Required work
The entries below contain a line with "DFT-PBEsol gives VIrSi" and a line with "hybrid DFT (HSE06) gives Hg3ZnS3Te". Quote exactly those two lines and all lines between them.

Data for analysis
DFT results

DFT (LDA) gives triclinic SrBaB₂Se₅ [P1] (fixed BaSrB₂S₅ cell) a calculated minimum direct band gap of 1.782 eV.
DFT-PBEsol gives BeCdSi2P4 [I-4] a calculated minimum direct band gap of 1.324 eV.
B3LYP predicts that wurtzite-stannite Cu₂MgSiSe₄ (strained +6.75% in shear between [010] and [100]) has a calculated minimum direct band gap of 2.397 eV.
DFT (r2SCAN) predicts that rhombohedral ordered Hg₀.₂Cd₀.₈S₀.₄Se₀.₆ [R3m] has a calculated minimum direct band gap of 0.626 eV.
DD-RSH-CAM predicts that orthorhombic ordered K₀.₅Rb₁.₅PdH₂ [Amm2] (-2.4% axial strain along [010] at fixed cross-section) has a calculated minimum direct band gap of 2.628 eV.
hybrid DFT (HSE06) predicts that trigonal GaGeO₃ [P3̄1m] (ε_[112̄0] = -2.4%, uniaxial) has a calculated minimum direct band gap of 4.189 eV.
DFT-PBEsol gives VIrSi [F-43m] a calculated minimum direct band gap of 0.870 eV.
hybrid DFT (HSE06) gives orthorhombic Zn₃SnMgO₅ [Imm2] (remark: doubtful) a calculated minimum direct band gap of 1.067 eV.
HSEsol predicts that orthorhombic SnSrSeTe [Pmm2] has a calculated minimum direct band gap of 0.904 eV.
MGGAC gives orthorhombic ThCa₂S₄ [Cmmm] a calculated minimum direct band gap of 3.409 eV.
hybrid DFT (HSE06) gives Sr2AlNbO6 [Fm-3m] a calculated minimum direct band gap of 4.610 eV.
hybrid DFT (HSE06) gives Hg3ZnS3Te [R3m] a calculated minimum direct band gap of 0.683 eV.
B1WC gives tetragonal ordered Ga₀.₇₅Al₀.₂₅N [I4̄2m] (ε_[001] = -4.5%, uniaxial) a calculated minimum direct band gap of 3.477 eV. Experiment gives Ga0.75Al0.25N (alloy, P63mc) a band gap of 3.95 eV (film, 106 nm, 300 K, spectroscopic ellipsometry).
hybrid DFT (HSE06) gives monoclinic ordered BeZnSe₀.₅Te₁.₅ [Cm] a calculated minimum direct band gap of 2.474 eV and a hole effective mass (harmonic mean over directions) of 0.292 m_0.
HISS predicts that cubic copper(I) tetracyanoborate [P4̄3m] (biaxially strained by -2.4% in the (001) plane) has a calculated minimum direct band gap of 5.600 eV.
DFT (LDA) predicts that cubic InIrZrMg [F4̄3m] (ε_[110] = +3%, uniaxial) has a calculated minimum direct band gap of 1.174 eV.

Response for this exercise
DFT-PBEsol gives VIrSi [F-43m] a calculated minimum direct band gap of 0.870 eV.
hybrid DFT (HSE06) gives orthorhombic Zn₃SnMgO₅ [Imm2] (remark: doubtful) a calculated minimum direct band gap of 1.067 eV.
HSEsol predicts that orthorhombic SnSrSeTe [Pmm2] has a calculated minimum direct band gap of 0.904 eV.
MGGAC gives orthorhombic ThCa₂S₄ [Cmmm] a calculated minimum direct band gap of 3.409 eV.
hybrid DFT (HSE06) gives Sr2AlNbO6 [Fm-3m] a calculated minimum direct band gap of 4.610 eV.
hybrid DFT (HSE06) gives Hg3ZnS3Te [R3m] a calculated minimum direct band gap of 0.683 eV.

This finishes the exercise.